YOUR GOAL: Below are entries; print them exactly from the first line through the one containing "Calculations on Ti2Ni4ZnAl".

*** Block opens ***

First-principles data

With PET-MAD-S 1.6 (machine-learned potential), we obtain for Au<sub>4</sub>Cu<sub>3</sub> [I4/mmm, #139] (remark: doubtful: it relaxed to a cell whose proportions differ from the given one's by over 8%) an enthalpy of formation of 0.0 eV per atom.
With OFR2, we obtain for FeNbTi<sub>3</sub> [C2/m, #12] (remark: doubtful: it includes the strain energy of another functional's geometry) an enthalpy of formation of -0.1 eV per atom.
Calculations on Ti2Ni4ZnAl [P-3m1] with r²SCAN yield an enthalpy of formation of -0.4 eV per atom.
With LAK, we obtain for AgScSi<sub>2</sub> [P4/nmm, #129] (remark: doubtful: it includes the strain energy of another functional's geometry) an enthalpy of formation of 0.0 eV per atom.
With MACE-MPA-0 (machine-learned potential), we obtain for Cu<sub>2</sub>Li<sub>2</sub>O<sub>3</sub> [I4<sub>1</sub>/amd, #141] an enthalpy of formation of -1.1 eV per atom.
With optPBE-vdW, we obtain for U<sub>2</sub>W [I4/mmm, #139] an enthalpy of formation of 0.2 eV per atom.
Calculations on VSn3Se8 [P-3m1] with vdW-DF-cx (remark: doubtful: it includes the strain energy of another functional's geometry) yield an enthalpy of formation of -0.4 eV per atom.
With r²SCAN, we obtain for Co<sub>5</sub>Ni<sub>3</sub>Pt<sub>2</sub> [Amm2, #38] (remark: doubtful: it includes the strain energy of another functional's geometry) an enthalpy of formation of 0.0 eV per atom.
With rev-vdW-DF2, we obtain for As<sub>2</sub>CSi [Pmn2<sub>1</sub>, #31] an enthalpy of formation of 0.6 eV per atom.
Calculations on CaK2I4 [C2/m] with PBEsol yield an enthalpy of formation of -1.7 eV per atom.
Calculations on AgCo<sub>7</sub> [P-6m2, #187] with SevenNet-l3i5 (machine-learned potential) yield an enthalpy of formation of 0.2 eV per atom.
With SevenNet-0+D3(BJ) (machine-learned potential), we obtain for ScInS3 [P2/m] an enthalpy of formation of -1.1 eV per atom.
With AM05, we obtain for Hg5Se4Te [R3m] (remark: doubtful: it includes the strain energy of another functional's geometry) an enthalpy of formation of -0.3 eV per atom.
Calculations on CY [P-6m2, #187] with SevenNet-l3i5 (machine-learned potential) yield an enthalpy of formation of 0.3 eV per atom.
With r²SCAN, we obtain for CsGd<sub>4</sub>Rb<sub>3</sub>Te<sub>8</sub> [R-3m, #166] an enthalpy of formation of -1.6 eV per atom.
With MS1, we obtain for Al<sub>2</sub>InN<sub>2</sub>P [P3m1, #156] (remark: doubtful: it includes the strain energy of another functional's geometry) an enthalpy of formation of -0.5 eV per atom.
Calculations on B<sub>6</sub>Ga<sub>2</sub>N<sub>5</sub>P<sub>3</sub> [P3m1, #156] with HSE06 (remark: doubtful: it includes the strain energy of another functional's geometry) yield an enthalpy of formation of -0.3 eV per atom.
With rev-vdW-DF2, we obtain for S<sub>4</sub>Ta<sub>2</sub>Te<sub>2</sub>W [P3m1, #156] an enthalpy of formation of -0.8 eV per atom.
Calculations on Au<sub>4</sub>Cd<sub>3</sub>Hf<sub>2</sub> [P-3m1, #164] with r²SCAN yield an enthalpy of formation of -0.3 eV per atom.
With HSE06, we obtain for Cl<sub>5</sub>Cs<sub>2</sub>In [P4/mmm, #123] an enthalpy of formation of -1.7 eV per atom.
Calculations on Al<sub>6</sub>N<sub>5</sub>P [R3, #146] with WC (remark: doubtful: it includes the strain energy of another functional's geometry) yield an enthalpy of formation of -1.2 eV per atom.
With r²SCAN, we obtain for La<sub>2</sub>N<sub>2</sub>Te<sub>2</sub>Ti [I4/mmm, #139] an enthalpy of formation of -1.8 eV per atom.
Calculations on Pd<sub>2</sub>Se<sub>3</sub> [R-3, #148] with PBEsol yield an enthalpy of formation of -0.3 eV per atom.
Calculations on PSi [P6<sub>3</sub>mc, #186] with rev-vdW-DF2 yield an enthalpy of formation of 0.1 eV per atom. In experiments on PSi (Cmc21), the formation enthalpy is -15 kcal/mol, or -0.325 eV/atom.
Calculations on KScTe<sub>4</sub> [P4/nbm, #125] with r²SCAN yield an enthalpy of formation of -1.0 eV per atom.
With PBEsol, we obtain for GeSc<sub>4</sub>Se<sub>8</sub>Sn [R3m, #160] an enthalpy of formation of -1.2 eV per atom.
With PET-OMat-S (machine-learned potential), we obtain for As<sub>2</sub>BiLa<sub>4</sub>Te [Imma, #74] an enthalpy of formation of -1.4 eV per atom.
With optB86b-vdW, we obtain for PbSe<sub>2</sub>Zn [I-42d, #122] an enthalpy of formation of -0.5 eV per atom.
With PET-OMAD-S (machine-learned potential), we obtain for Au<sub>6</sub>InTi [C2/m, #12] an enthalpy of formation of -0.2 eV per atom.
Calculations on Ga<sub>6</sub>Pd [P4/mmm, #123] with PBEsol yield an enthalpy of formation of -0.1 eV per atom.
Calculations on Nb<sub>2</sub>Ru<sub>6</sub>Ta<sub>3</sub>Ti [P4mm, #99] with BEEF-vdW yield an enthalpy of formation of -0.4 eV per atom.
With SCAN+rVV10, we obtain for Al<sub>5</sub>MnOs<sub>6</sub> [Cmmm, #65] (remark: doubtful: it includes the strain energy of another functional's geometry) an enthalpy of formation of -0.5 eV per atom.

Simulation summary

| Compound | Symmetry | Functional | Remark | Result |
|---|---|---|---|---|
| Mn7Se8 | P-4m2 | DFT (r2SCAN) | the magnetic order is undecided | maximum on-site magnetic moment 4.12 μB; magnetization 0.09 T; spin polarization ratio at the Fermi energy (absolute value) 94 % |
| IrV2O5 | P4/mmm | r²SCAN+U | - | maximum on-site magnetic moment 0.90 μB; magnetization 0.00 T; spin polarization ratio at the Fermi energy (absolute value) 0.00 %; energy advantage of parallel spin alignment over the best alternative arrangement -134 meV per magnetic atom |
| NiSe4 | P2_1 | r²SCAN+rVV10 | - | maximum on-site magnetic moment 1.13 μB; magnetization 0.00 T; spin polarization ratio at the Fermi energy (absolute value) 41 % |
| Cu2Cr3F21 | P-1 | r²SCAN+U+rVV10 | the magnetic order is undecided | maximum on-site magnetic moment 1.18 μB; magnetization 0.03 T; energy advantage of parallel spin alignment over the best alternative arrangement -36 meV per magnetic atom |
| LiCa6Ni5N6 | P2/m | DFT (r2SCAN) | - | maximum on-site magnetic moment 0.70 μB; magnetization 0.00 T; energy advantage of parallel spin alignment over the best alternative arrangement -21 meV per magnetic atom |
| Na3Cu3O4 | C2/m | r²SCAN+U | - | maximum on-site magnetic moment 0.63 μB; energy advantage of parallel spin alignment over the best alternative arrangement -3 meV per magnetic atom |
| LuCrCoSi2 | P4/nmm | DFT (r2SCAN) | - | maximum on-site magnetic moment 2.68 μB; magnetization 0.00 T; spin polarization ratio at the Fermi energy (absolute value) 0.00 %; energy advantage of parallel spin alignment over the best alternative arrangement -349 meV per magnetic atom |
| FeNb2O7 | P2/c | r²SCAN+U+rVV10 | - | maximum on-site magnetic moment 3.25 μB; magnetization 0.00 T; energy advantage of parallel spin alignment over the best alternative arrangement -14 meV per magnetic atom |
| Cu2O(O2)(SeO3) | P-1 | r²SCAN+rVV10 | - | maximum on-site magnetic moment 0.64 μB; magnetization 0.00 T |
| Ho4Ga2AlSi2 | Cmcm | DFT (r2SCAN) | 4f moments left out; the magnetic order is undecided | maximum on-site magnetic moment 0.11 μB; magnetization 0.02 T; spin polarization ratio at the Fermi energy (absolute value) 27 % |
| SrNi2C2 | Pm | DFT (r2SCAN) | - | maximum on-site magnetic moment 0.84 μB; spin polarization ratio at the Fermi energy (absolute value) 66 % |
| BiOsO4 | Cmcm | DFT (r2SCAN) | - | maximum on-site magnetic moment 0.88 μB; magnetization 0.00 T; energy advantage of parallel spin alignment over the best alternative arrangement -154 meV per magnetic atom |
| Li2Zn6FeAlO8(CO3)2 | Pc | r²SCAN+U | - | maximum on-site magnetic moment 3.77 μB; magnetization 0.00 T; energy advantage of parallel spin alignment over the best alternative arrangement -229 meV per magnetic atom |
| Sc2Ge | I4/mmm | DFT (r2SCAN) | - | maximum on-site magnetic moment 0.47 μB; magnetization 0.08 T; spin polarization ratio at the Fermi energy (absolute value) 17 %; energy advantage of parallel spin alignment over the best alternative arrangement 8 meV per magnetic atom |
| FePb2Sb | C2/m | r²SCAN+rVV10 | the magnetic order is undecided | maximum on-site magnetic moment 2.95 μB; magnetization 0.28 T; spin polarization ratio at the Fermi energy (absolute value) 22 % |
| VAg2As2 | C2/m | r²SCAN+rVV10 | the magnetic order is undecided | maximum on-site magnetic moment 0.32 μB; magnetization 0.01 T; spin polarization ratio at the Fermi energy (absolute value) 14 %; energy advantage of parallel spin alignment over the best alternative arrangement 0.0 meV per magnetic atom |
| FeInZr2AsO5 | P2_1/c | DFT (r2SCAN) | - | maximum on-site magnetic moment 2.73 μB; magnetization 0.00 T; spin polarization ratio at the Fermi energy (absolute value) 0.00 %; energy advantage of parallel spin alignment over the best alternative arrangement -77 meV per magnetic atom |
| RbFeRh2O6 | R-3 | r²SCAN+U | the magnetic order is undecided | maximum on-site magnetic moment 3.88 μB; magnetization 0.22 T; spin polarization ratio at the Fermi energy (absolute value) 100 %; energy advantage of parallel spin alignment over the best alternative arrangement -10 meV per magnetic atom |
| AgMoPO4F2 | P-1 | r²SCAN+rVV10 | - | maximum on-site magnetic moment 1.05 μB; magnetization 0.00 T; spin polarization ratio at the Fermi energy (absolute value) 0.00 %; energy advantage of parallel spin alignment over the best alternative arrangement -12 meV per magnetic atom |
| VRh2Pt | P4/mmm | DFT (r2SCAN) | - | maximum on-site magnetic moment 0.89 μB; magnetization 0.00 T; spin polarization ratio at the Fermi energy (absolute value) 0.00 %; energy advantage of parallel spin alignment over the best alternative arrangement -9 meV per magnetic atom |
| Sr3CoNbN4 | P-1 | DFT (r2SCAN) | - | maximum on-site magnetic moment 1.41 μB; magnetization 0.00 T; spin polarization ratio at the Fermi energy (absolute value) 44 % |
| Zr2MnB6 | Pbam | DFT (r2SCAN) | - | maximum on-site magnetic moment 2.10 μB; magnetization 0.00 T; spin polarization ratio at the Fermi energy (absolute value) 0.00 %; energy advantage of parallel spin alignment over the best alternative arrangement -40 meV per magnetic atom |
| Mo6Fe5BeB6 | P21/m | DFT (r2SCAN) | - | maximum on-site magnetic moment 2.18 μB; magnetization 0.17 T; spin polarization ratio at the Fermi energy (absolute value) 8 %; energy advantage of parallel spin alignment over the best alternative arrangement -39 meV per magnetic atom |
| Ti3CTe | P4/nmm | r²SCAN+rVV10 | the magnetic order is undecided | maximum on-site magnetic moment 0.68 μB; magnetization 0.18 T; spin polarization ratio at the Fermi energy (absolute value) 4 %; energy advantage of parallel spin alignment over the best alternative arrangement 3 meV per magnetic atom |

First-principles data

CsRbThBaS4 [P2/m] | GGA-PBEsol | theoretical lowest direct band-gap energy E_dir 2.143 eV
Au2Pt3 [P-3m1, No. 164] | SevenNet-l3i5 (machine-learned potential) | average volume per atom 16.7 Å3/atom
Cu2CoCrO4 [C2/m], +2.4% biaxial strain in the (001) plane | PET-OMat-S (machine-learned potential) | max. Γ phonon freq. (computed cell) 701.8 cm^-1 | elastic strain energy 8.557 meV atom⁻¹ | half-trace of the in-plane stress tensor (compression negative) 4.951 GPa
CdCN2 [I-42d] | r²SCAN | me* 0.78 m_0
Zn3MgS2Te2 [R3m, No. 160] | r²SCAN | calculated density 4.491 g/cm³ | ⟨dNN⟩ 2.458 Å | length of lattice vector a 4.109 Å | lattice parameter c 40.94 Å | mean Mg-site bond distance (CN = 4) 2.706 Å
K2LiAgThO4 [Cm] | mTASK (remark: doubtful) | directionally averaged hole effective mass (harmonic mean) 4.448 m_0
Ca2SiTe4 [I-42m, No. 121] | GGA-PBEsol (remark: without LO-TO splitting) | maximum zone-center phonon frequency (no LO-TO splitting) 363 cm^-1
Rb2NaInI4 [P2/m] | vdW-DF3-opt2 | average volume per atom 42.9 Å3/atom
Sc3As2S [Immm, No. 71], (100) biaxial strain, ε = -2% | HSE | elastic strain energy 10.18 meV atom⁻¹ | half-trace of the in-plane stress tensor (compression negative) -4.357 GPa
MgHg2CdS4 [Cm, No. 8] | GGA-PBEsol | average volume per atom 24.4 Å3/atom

*** Block closes ***

OUTPUT:
First-principles data

With PET-MAD-S 1.6 (machine-learned potential), we obtain for Au<sub>4</sub>Cu<sub>3</sub> [I4/mmm, #139] (remark: doubtful: it relaxed to a cell whose proportions differ from the given one's by over 8%) an enthalpy of formation of 0.0 eV per atom.
With OFR2, we obtain for FeNbTi<sub>3</sub> [C2/m, #12] (remark: doubtful: it includes the strain energy of another functional's geometry) an enthalpy of formation of -0.1 eV per atom.
Calculations on Ti2Ni4ZnAl [P-3m1] with r²SCAN yield an enthalpy of formation of -0.4 eV per atom.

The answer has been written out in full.